What you will do =>
1 - According to the text on community partnerships for newcomer settlement, who receives the funding directly when a community's proposal gets a positive recommendation from the evaluators?
2 - Decide whether each of these statements agrees with the text on community partnerships for newcomer settlement. Reply yes or no to each and quote the exact words that decide it. (a) An established community organization may be the single applicant without any endorsement. (b) The Welcoming Communities Best Practices report favors including public education and/or media campaigns in the LIP plan. (c) The research that determines how the funding is distributed is carried out by the evaluators.

Top of Excerpt to read

Once the partnership has been created, one of the organizations or municipalities involved must respond to a call for proposals on behalf of their community’s partnership council. That single applicant should be the Municipality/ Regional Government itself, or an established community organization endorsed by the Municipality/ Regional Government.

The goal of the partnership is to provide your community with a perspective on settlement needs, and encourage a more effective use of resources from a range of funders who are currently supporting newcomer settlement. The more effectively your community develops and provides services for newcomers, the greater the potential for you to attract new immigrants as a primary destination or through secondary migration.

The Welcoming Communities Best Practices report recommends that your community’s chances of a positive outcome increase if:

• special coordinating structures are put in place for linking the LIP to broader city processes
• your municipality has signalled an intent to modify its immigration liaison activities according to the findings of the LIP surveys and consultations.
• your municipality invests financing or in-kind support for planning activities
• your community includes public education and/or media campaigns in the LIP plan

When your community’s proposal receives a positive recommendation from the evaluators, the municipality applying will receive the funding directly.

Once the funding is received, its distribution will be determined through in-depth research conducted by your Partnership Council on the needs of newcomers in your community. By looking closely at programs currently in place, they can identify gaps in the currently-provided services, and decide what direction to take so that communities can best integrate newcomers. The Settlement Strategies and Action Plans developed in this way will be tools that will help make these communities more desirable places for immigrants to live.

The successes and lessons learned through this process will continue to guide funding as the program moves forward.

As Rejean Cantlon said in 2009, “Improving access to services that make the integration process easier will benefit not only newcomers but communities across the province.”

Bottom of Excerpt to read
Top of Information provided

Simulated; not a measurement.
{"formula": "Ta2O5", "space_group": "Cmcm", "property": "phonon spectrum", "method": {"name": "harmonic phonons by finite displacements in r²SCAN", "program": "The DFT code for the forces and phonopy 4.13 for the interpolation, with our own scripts for the force constants and sums", "known_error": "In our tests of r²SCAN on insulators without moments, the highest optical frequency at Γ, without any longitudinal shift, was typically 1.3% from the measured one (91 crystals) and the entropy at 298 K 1.2% (62), with nine in ten within about 6 and 4%, but one soft polar mode was 30% too low."}, "notes": ["The force constants are from frozen waves at 6 distinct wavevectors, on a superlattice that is at least 7 Å across.", "The LO–TO splitting is from Born charges and ε∞ found by perturbation theory with r²SCAN.", "The optical frequencies at Γ are without the shift of the longitudinal modes.", "The sums over the modes are given whether or not the crystal survives to each temperature, and leave out anharmonicity and thermal expansion.", "An instability between the calculated wavevectors could be missed, as could a weak one to a uniform strain.", "The Debye temperature is that of a Debye spectrum with the same mean frequency, and can lie far from the usual one, which rests on the sound waves.", "The dispersion's lines are in the reciprocal axes of the conventional cell, and run from Γ up to the wave that doubles the primitive cell. A point with * is interpolated, which is least sure for the lowest branches, and can make a real mode imaginary. At ζ = 0 the longitudinal modes have their shift for that direction. On a superlattice under 10 Å across, a low mode with * can be off by half or more, as one was in our test of HfVGe. Here the interpolation may well make the lowest modes too soft.", "Wavevectors q are in the reciprocal axes of the conventional cell. After ≡ comes the shortest equivalent one.", "The values leave out spin–orbit coupling.", "The remaining notes are on the crystal's structure and ground state.", "In a wide-gap oxide of Ti, V, Nb, Ta, Mo or W, the gap in r²SCAN is typically 0 to 15% below the measured edge of absorption, by our tests."], "caution": "Some of these results are doubtful; see the notes after them.", "values": {"has_imaginary_modes": false, "highest_frequency_cm-1": 931, "optical_frequencies_at_gamma_cm-1": [40, 43, 91, 98, 123, 134, 135, 166, 175, 196, 197, 235, 259, 262, 270, 275, 281, 286, 308, 331, 354, 415, 440, 440, 484, 489, 528, 533, 538, 552, 592, 663, 685, 687, 764, 779, 796, 857, 904], "highest_longitudinal_frequency_at_gamma_cm-1": 931, "frequencies_at_zone_boundary_cm-1": {"q = (0, 0, 1/2)": [24, 24, 28, 28, 71, 71, 96, 96, 149, 149, 164, 164, 196, 196, 250, 250, 271, 271, 284, 284, 309, 309, 344, 344, 429, 429, 487, 487, 530, 530, 544, 544, 585, 585, 686, 686, 761, 761, 783, 783, 919, 919], "q = (1, 0, 1/2) ≡ (0, 1, 1/2)": [50, 50, 64, 64, 103, 103, 122, 122, 129, 129, 162, 162, 181, 181, 256, 256, 261, 261, 280, 280, 282, 282, 411, 411, 422, 422, 475, 475, 532, 532, 535, 535, 549, 549, 685, 685, 725, 725, 785, 785, 905, 905], "q = (1, 0, 0) ≡ (0, 1, 0)": [56, 58, 63, 64, 97, 99, 105, 106, 139, 140, 158, 178, 185, 187, 242, 243, 266, 275, 276, 281, 283, 285, 401, 410, 418, 427, 473, 476, 528, 530, 535, 542, 547, 555, 656, 683, 686, 764, 788, 820, 877, 915], "q = (1/2, 1/2, 0)": [72, 81, 91, 101, 123, 137, 145, 154, 160, 170, 175, 180, 183, 192, 260, 269, 281, 315, 327, 347, 361, 375, 377, 385, 399, 399, 406, 419, 421, 494, 528, 544, 628, 643, 676, 693, 762, 773, 845, 875, 894, 912], "q = (1/2, 1/2, 1/2)": [72, 72, 102, 102, 131, 131, 152, 152, 162, 162, 174, 174, 187, 187, 264, 264, 297, 297, 337, 337, 368, 368, 392, 392, 398, 398, 405, 405, 463, 463, 536, 536, 636, 636, 685, 685, 768, 768, 856, 856, 908, 908]}, "dispersion_cm-1": {"(ζ, 0, 0)": {"ζ = 0": [0, 0, 0, 40, 43, 91, 98, 123, 134, 135, 166, 175, 196, 197, 259, 262, 265, 270, 275, 281, 308, 315, 331, 354, 415, 440, 440, 484, 489, 528, 538, 552, 592, 663, 685, 687, 764, 779, 796, 829, 857, 904], "ζ = 1/2*": [69, 86, 97, 99, 126, 142, 143, 158, 159, 161, 177, 179, 185, 189, 255, 269, 289, 322, 325, 354, 355, 355, 380, 382, 402, 407, 411, 415, 420, 493, 528, 545, 630, 641, 675, 693, 762, 774, 846, 875, 896, 911], "ζ = 1": [56, 58, 63, 64, 97, 99, 105, 106, 139, 140, 158, 178, 185, 187, 242, 243, 266, 275, 276, 281, 283, 285, 401, 410, 418, 427, 473, 476, 528, 530, 535, 542, 547, 555, 656, 683, 686, 764, 788, 820, 877, 915]}, "(0, ζ, 0)": {"ζ = 0": [0, 0, 0, 40, 43, 91, 98, 123, 135, 136, 166, 175, 196, 197, 235, 259, 262, 270, 275, 281, 286, 319, 354, 415, 439, 440, 484, 489, 501, 528, 533, 538, 552, 595, 663, 685, 687, 764, 779, 857, 879, 904], "ζ = 1/2*": [34, 40, 52, 63, 73, 95, 103, 120, 127, 133, 162, 178, 192, 192, 239, 249, 264, 269, 281, 284, 284, 305, 368, 411, 433, 433, 479, 482, 512, 529, 535, 539, 550, 576, 662, 684, 687, 764, 785, 835, 878, 910], "ζ = 1": [56, 58, 63, 64, 97, 99, 105, 106, 139, 140, 158, 178, 185, 187, 242, 243, 266, 275, 276, 281, 283, 285, 401, 410, 418, 427, 473, 476, 528, 530, 535, 542, 547, 555, 656, 683, 686, 764, 788, 820, 877, 915]}, "(0, 0, ζ)": {"ζ = 0": [0, 0, 0, 41, 43, 91, 98, 123, 134, 135, 166, 175, 196, 197, 235, 262, 270, 275, 281, 286, 308, 309, 331, 361, 415, 440, 484, 489, 528, 533, 538, 552, 576, 592, 685, 687, 753, 764, 779, 796, 904, 931], "ζ = 1/4*": [11, 15, 35, 37, 39, 93, 98, 102, 139, 150, 160, 173, 196, 196, 240, 259, 270, 274, 282, 285, 309, 309, 334, 356, 420, 437, 485, 488, 528, 533, 539, 549, 579, 590, 685, 687, 755, 764, 780, 791, 909, 928], "ζ = 1/2": [24, 24, 28, 28, 71, 71, 96, 96, 149, 149, 164, 164, 196, 196, 250, 250, 271, 271, 284, 284, 309, 309, 344, 344, 429, 429, 487, 487, 530, 530, 544, 544, 585, 585, 686, 686, 761, 761, 783, 783, 919, 919]}}, "density_of_states": {"bin_width_cm-1": 50, "percent_of_modes": [2, 8, 9, 15, 3, 8, 6, 7, 9, 3, 6, 2, 3, 5, 1, 5, 2, 2, 3]}, "mean_frequency_cm-1": 387, "mean_frequency_by_element_cm-1": {"Ta": 183, "O": 469}, "debye_temperature_of_the_mean_frequency_K": 742, "widest_gap_cm-1": 0, "zero_point_energy_meV_per_atom": 71.9, "vibrational_free_energy_meV_per_atom": {"50 K": 72, "100 K": 70, "200 K": 60, "298 K": 43, "600 K": -43, "1000 K": -212}, "vibrational_entropy_J_per_K_mol_atoms": {"50 K": 1.7, "100 K": 5.5, "200 K": 13.2, "298 K": 19.8, "600 K": 34.3, "1000 K": 46.3}, "isochoric_heat_capacity_J_per_K_mol_atoms": {"50 K": 3.3, "100 K": 8.0, "200 K": 14.5, "298 K": 18.3, "600 K": 22.7, "1000 K": 24.1}, "isochoric_specific_heat_at_298_K_J_per_g_K": 0.29, "mean_on_site_force_constant_N_per_m": {"Ta": 566, "O": 259}, "rms_displacement_along_one_axis_at_298_K_Å": null, "rms_displacement_along_one_axis_at_0_K_Å": null, "rms_displacement_by_axis_at_298_K_Å": null}, "measured": ["Measured on Ta2O5 (phase not stated): heat capacity 135 J/(mol K) (300 K, crystalline material).", "Measured on Ta2O5 (phase not stated): heat capacity 135 J/(mol K), or 19.3 J/(K·mol of atoms) (300 K, crystalline material).", "Measured on Ta2O5 (phase not stated): standard entropy 143.2 J/(mol K), or 20.46 J/(K·mol of atoms) (298 K).", "Measured on Ta2O5 (β): standard entropy 143.1 J/(mol K) (298 K).", "Measured on Ta2O5 (phase not stated): standard entropy 34.2 cal/(mol K), or 20.4 J/(K·mol of atoms) (298 K)."], "structure": {"cell": {"a": 3.805, "b": 10.021, "c": 10.308}, "sites": [["Ta", "8f", 0, 0.1319, 0.0731], ["O", "4c", 0, 0.1904, 0.25], ["O", "8f", 0, 0.0465, 0.6108], ["O", "8f", 0, 0.3206, 0.5438]], "relaxed_in": "r²SCAN", "starting_structure": "a calculated one from the Alexandria database"}, "ground_state": {"method": "r²SCAN", "program": "dft", "energy_above_hull_meV_per_atom": 79, "magnetic_order": "none"}, "notes_on_the_results": {"notes": ["No mode is imaginary at the wavevectors that were calculated. Between them the interpolation dips to 22i cm⁻¹ in a few modes, which is probably its own error. Calculated directly at q = (1/8, 1/8, 0), where it gave 21i, the lowest mode is 21 cm⁻¹.", "The zone's boundary is listed only where a wave doubles the cell. The softest mode there has 82% of its kinetic energy on Ta and 18% on O, and moves the atoms mostly along a. O moves furthest.", "The spectrum has no gap wider than 6 cm⁻¹.", "The displacements are unsettled and may be far off, and the sums at 50 to 200 K are less sure than the rest, since they rest on the longest waves, which the interpolation makes too soft.", "The remaining notes are on the crystal's structure and ground state.", "The crystal lies 79 meV per atom above another structure of this formula, one built by analogy with a form of Nb₂O₅, in space group C2/c.", "Another structure of this formula, one from the Materials Project in space group C2/m, lies 65 meV per atom below the crystal."]}, "run_times": {"this_property": ["r²SCAN single point, 16 runs (14 atoms): from 11 s to 20 s (both of those: 64 k-points) on 4 vCPUs (AMD EPYC), summing to 3.8 min.", "r²SCAN single point, 54 runs: from 8 s (28 atoms, 32 k-points) to 69 s (112 atoms, 15 k-points) on 16 vCPUs, summing to 19 min.", "r²SCAN DFPT permittivity and Born charges with their ground state (14 atoms, 48 k-points, further k-points of its own for the field's response): 16 s on 16 vCPUs (AMD EPYC).", "phonopy, phonon spectrum and thermal properties from given force constants (14 atoms): 9 s on 4 vCPUs (Intel Xeon).", "phonopy, phonon density of states from given force constants (14 atoms): 4 s on 4 vCPUs (Intel Xeon).", "phonopy, phonon dispersion from given force constants (14 atoms): 2 s on 4 vCPUs (Intel Xeon).", "Together these used 5.4 vCPU-hours."]}}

Bottom of Information provided

Results =>
1 - The municipality applying.

2 -
(a) No: "an established community organization endorsed by the Municipality/ Regional Government".
(b) Yes: "your community includes public education and/or media campaigns in the LIP plan".
(c) No: "in-depth research conducted by your Partnership Council".